As you can see in the code above, I implemented a few debugging mechanisms to make sure the process works as intended. First of all, I made sure that there is a reasonable amount of matching features to be able to estimate the essential matrix and the relative poses:

if(firstInlierPts.size() < MIN_INLIERS) {
    std::cerr << "Not enough inliers for essential matrix estimation" << std::endl;
    return std::nullopt;
}

Aside from checking the number of valid inlier matches, I also check the validity of the essential matrix by making sure that it contains two equal singular values and one that is zero. I also validate the output of cv::recoverPose() to make sure that it is a rotation matrix:

constexpr double EPS = 1e-5;

bool isValidEssentialMatrix(const cv::Matx33d& mat) {
    cv::Vec3d singularVals;
    cv::SVD::compute(mat, singularVals, cv::SVD::NO_UV);

    int zeroInd = -1;
    for(int i = 0; i < 3; ++i) {
        if(std::abs(singularVals(i)) <= EPS) {
            zeroInd = i;
            break;
        }
    }
    if(zeroInd == 0) {
        return std::abs(singularVals(1) - singularVals(2)) <= EPS;
    } else if(zeroInd == 1) {
        return std::abs(singularVals(0) - singularVals(2)) <= EPS;
    } else if(zeroInd == 2) {
        return std::abs(singularVals(0) - singularVals(1)) <= EPS;
    } else {
        return false;
    }
}

bool isValidRotationMatrix(const cv::Matx33d& mat) {
    cv::Matx33d tmp;
    cv::absdiff((mat.t() * mat), cv::Matx33d::eye(), tmp);
    return cv::sum(tmp)(0) <= EPS && std::abs(cv::determinant(mat) - 1) <= EPS;
}

To make sure that the matching features actually make sense, I also displayed them in a side-by-side view and verified that they actually represent corresponding points in the pictures:

At this point, I'm running out of ideas on what other things I could do to find out why my code is not working. Am I missing something here or am I using OpenCV incorrectly? Why do I get nonsense data for the poses here? Is there a bug in the OpenCV code itself? (I'm using version 4.7.0)

_Parts of the exercise_
1. According to the post on essential matrix validation, which version of OpenCV is being used?
2. List, in order, every return statement inside the function isValidEssentialMatrix in the post on essential matrix validation.

_Given records_

a-Si0.81Y0.19O0.894N0.674 by ML-r²SCAN+rVV10 (remark: a learned potential made the glass) -> density 3.26 g/cm³
V-phase Nb4Ni4Si7 (001) surface by ML-r2SCAN -> surface energy 2.16 J/m2
LiCoVH6 (P4_2nm), evaluated at temperature T = 300 K by ML-r²SCAN+U -> isotopically pure lattice thermal conductivity 11.4 W/(m K)
GeTiO4 (C2/c) by ML-HSE06 -> predicted band gap 4.79 eV
amorphous SiO2/HfO2 with a mixed-oxide dipole layer (75% Gd, 25% Ce) by ML-r2SCAN (remark: a learned potential made the glass; this method failed a lab check; the HfO2 is largely crystalline) -> threshold shift -0.478 V
interface of BaTiO3 with LaAl0.25Lu0.75O3, strained to LaInO3 (001) by an ML model of a dielectric-dependent hybrid with spin–orbit coupling (remark: this method failed a lab check) -> electron barrier from the first layer into the second 3.45 eV
BaNi(ZrO3)2 (Pmm2) by ML-r²SCAN+U -> bulk modulus 157 GPa
ScIn5O4 (P-3m1) by ML-HSE06 -> predicted band gap 0.00 eV
GeTe (100) surface (P2_13) by ML-r2SCAN -> ionization energy 4.77 eV
a-Si0.57La0.43O0.819N0.644 by ML-r²SCAN+rVV10 (remark: a learned potential made the glass) -> formation energy -2.49 eV/atom
CsMgP (P4/nmm), Mg on Cs's site, in the growth that favours it most by ML-r²SCAN with HSE06 band edges (remark: further charges may be stable) -> formation energy with Fermi level in mid gap 1.32 eV
Ir2PO5 (P2_1/c) by ML-r²SCAN+rVV10 -> energy of formation -1.32 eV/atom
GeP2 (Pbam), S at the P position (S_P) by ML-HSE06 (remark: further charges may be stable) -> transition level above valence band (0/-1) 1.51 eV
MnTe bilayer by ML-r²SCAN+rVV10 (remark: this method failed a lab check) -> work of separation 0.318 J/m²
Cu (100) (Fm-3m)/OsAs2 (101) (Pnnm) Schottky contact by ML-r²SCAN+rVV10 with HSE06 band edges (remark: this method failed a lab check) -> electron barrier 0.74 eV
amorphous 88.9SiO2-8.3P2O5-2.8B2O3 (mol%) by ML-r²SCAN+rVV10 (remark: a learned potential made the glass) -> density 2.25 g/cm³
LiCuIn4 (P321) by ML-r2SCAN -> predicted band gap 0.00 eV
amorphous 17.6Al2O3-31.8SiO2-25.9GeO2-24.7TiO2 (mol%) by ML-r²SCAN+rVV10 (remark: a learned potential made the glass) -> density 3.13 g/cm³
TiW (Pmma), W/Ti site exchange, charge: 0 by ML-r2SCAN -> energy to exchange two nearby atoms 0.28 eV
film of TiSe2 (0001) (P-3m1) on PbTe (110) (Fm-3m), lattice match 2 by ML-r²SCAN+rVV10 (remark: this method failed a lab check) -> work of separation 0.30 J/m²
Sn (100) on an AlPO4 (10−12) (berlinite type) substrate by ML-r²SCAN+rVV10 (remark: this method failed a lab check) -> work of separation 0.28 J/m²
Cu(001) on TiO2(101) (anatase structure) by ML-r²SCAN+rVV10 with HSE06 band edges -> electron barrier 0.13 eV
SnAs4Te7 (Pa-3) by ML-HSE06 -> predicted band gap 0.54 eV
Y2Rh3Al9 (Cmcm) by ML-r2SCAN -> predicted band gap 0.00 eV
CsLiSeO3·2H2O (Cm) by ML-r2SCAN -> hole mass 4.9 m_e
Ba5Na4Al2O16 (Cm) by ML-r2SCAN -> hole mass 6.8 m_e
TiCoAs (331) surface (F-43m), from the bulk band edges by ML-r2SCAN -> ionization energy 4.49 eV
ZnV2O6 (001) surface (C2/m) by ML-r2SCAN -> ionization energy 7.42 eV
K2Te (Fm-3m), Br on Te's site by ML-DD-RSH-CAM (remark: further charges may be stable) -> transition level above valence band (+1/0) 3.80 eV
Ba2Li2LaYF12 (P21) by ML-r²SCAN+U -> predicted band gap 7.15 eV
amorphous SiO2/HfO2 with an oxide layer of 50% Bi and 50% Sc, at 3.6×10¹⁴ cations/cm² by ML-r2SCAN (remark: a learned potential made the glass; this method failed a lab check; the HfO2 is largely crystalline) -> threshold shift -0.457 V
Cu4V3O8 (R3) by ML-r²SCAN+U and HSE06 -> electronic permittivity 7.79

_Solved tasks_
1. Version 4.7.0

2.
- return std::abs(singularVals(1) - singularVals(2)) <= EPS;
- return std::abs(singularVals(0) - singularVals(2)) <= EPS;
- return std::abs(singularVals(0) - singularVals(1)) <= EPS;
- return false;